There are several ways to call the PII detection API. Here, you use the azure_ai extension to process PII from the text in SQL queries.

Prerequisites

You need an Azure Database for PostgreSQL flexible server, with the azure_ai extension enabled and configured. You also need to authorize it with Azure Cognitive Services by setting a Language resource's key and endpoint.

Scenarios

Use PII detection for several applications, including:

  • Sensitivity labels: Categorize documents or emails by sensitivity according to the types of PII. Text containing phone numbers might be marked confidential, whereas credit card or bank account numbers would be labeled highly secret.
  • Redaction for support and operations: Many operational tasks, such as incident triage or support routing, don't require personal information. Companies can use PII redaction to filter customer information that is unnecessary to an employee's task.
  • Reduce personal information to reduce unconscious bias: A company could remove names, addresses, and other information to help mitigate unconscious gender or other biases.

Detecting PII in SQL with Azure Cognitive Services

The Azure Database for PostgreSQL flexible server azure_ai extension provides user-defined functions (UDFs) to access AI capabilities from within SQL directly. The PII detection API is accessed with the azure_cognitive.recognize_pii_entities function provided by azure_ai:

azure_cognitive.recognize_pii_entities(
 text text,
 language text,
 timeout_ms integer DEFAULT 3600000,
 throw_on_error boolean DEFAULT true,
 domain text DEFAULT 'none'::text,
 disable_service_logs boolean DEFAULT false
)

The required parameters are text, the input, and language, the language in which the text is written. For example, en-us is US English, and fr is French. See language support for the complete list of available languages.

By default, entity recognition is stopped if it doesn't finish in 3,600,000 ms = 1 hour.

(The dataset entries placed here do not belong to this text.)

Calculated properties

We ran r2SCAN+D4 on Be2Te5Zn3 (space group R3m, #160) and found that its direction-averaged hole mass mh (harmonic mean) is 0.289 m_e.

We ran rVV10 on MnI2 (space group C2/m) (on the lattice of MnAt2) and found that its direction-averaged hole mass mh (harmonic mean) is 0.737 m_e and its largest atomic spin magnetic moment is 4.523 μ_B. As measured, unstrained MnI2 (trigonal, P-3m1) has an ordered moment of 4.6 μB (for Mn, 1.3 K).

When F4Tl2Zn (space group I4/mmm, #139) is calculated with r²SCAN, the direction-averaged hole mass mh (harmonic mean) is 1.651 m_e and the median of the optical transition energies is 7.785 eV.

When tetragonal Br3CsPb (-3% strain applied along the [001] axis) is calculated with TASK, the direction-averaged hole mass mh (harmonic mean) is 0.246 m_e. In experiments on unstrained Br3CsPb (Pnma), the hole mass is 0.24 m_e (single crystal, angle-resolved photoelectron spectroscopy).

When InO6ScY2 (space group R-3, #148) is calculated with r²SCAN (remark: doubtful), the direction-averaged hole mass mh (harmonic mean) is 1.443 m_e.

We ran mBJ on Al2O6SrTi (space group R32, #155) (in the SrAl2ZrO6 lattice) and found that its direction-averaged hole mass mh (harmonic mean) is 1.597 m_e.

When MgBeMn2Te4 (space group Cm) (+4.5% uniaxial strain along [010]) is calculated with PBEsol, the direction-averaged hole mass mh (harmonic mean) is 1.129 m_e, the largest atomic spin magnetic moment is 4.135 μ_B, the E(ε) − E(0) is 6.560 meV per atom and the applied uniaxial stress (σ > 0 for tension) is 1.641 GPa.

When Ca2BiNbO6 (space group C2/m) is calculated with SCAN, the direction-averaged hole mass mh (harmonic mean) is 0.514 m_e.

We ran r²SCAN on Ca2Se4Si (space group P2_1/m, #11) and found that its direction-averaged hole mass mh (harmonic mean) is 0.575 m_e.

When C8H8N2O2 (space group C2/c, #15) is calculated with HSE06+D3(BJ) (remark: doubtful), the direction-averaged hole mass mh (harmonic mean) is 4.043 m_e.

We ran GLLB-SC on Br4Na2Zn (space group Cmmm, #65) (remark: doubtful) and found that its direction-averaged hole mass mh (harmonic mean) is 1.398 m_e.

When Ag2As2AuK3 (space group C2/m, #12) (+2.4% (001) biaxial strain) is calculated with PBEsol, the direction-averaged hole mass mh (harmonic mean) is 0.522 m_e, the E(ε) − E(0) is 4.005 meV per atom and the average in-plane stress (tensile positive) is 0.963 GPa.

We ran r2SCAN+D3(BJ) on O11Sc2Si4 (space group P-1, #2) (-0.8% strain applied along the [100] axis) (remark: doubtful) and found that its direction-averaged hole mass mh (harmonic mean) is 5.594 m_e.

When BaFeLaO6Sn (space group Pc, #7) is calculated with PBEsol (remark: not the ground state; doubtful), the direction-averaged hole mass mh (harmonic mean) is 1.441 m_e.

When AsS (space group C2/c, #15) is calculated with rev-vdW-DF2, the direction-averaged hole mass mh (harmonic mean) is 0.688 m_e.

When C6H16Al2Cl4N2 (space group P-1) (at 0.5 GPa) is calculated with rVV10, the direction-averaged hole mass mh (harmonic mean) is 2.605 m_e.

We ran N12 on AuRhS2 (space group P63/mmc) and found that its direction-averaged hole mass mh (harmonic mean) is 0.939 m_e, its Voigt–Reuss–Hill shear modulus is 35.11 GPa, its modulus of elasticity (Hill average) is 95.69 GPa, its elastic stiffness constant C11 is 148.5 GPa and its elastic stiffness constant C12 is 65.08 GPa.

When KLiO4W (space group I-4, #82) is calculated with HSE06 (remark: doubtful), the direction-averaged hole mass mh (harmonic mean) is 5.626 m_e.

We ran SCAN+rVV10 on As5B6Sb (space group Cm, #8) (+2% (001) biaxial strain) and found that its direction-averaged hole mass mh (harmonic mean) is 0.228 m_e.

When BaClI (space group C2/m, #12) is calculated with rev-vdW-DF2, the direction-averaged hole mass mh (harmonic mean) is 1.621 m_e.

When Cs2O2Sn (space group P-1, #2) is calculated with r²SCAN, the direction-averaged hole mass mh (harmonic mean) is 1.428 m_e.

We ran SG4 on AgMgO2PS2 (space group C2, #5) (remark: doubtful) and found that its direction-averaged hole mass mh (harmonic mean) is 1.764 m_e.

We ran r²SCAN on Zn3S2Se (space group P-4m2) and found that its direction-averaged hole mass mh (harmonic mean) is 0.424 m_e.

When C4H8N10O8 (space group P-1, #2) (+1.5% (001) biaxial strain) is calculated with rVV10 (remark: doubtful), the direction-averaged hole mass mh (harmonic mean) is 5.029 m_e.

You can customize this delay by changing timeout_ms.

If an error occurs, the default behavior is to throw an exception, resulting in a transaction rollback. You can disable this behavior by setting throw_on_error to false.

The domain parameter can be used to customize the kind of personal data identified. Currently, the default none uses general PII, and the domain phi identifies Personal Health Information.

See the Azure Cognitive Services extension documentation for complete parameter documentation.

For example, invoking this query:

SELECT azure_cognitive.recognize_pii_entities('My phone number is +1555555555, and the address of my office is 16255 NE 36th Way, Redmond, WA 98052.', 'en-us');

Gives this result:

("My phone number is ***********, and the address of my office is ************************************.","{""(+1555555555,PhoneNumber,\\""\\"",0.8)"",""(\\""16255 NE 36th Way, Redmond, WA 98052\\"",Address,\\""\\"",1)""}")

The PII service detected the phone number with a confidence score of 0.8 and the address with a confidence score of 1. It also returned the input with the two PII data points redacted.

You can use table columns for the input text:

SELECT description, azure_cognitive.recognize_pii_entities(description, 'en-us')
FROM listings LIMIT 1;

Which returns (with \x enabled for extended display):

recognize_pii_entities | ("New modern house built in 2013. Spectacular sunset/water views, light, rooftop deck and lounge area, hot tub, 5 bedrooms, gourmet kitchen. Perfect for 2-3 families, walk to downtown. Located in highly desirable Queen Anne neighborhood. Our house is modern, light and fresh with a warm simple palette accented with barnwood, steel and concrete. Open living spaces for entertaining, gourmet kitchen, deck off the kitchen, reading nook, half bath and smaller tv room off kitchen. Fireplace with sofa and sitting area. Basement room is great for ****...this room has patio access and a garage door that opens into the space with basketball hoop right outside. A queen bedroom and full bath are in the basement with concrete heated floors. A queen sleeper sofa is in the tv area in the basement. This room has a door if privacy is needed. Great for a second ****** with ****. The 2nd floor has 4 bedrooms (one queen in master, one twin bedroom, another bedroom has twin bunk beds and the last","{""(kids,PersonType,\\""\\"",0.73)"",""(family,PersonType,\\""\\"",0.71)"",""(kids,PersonType,\\""\\"",0.65)""}")

Summary

PII detection identifies and categorizes personally identifiable information in unstructured input text. The Azure Cognitive Services language model does the heavy lifting, and the azure_ai extension for Azure Database for PostgreSQL provides the azure_cognitive.recognize_pii_entities API to detect & redact PII from directly within SQL queries.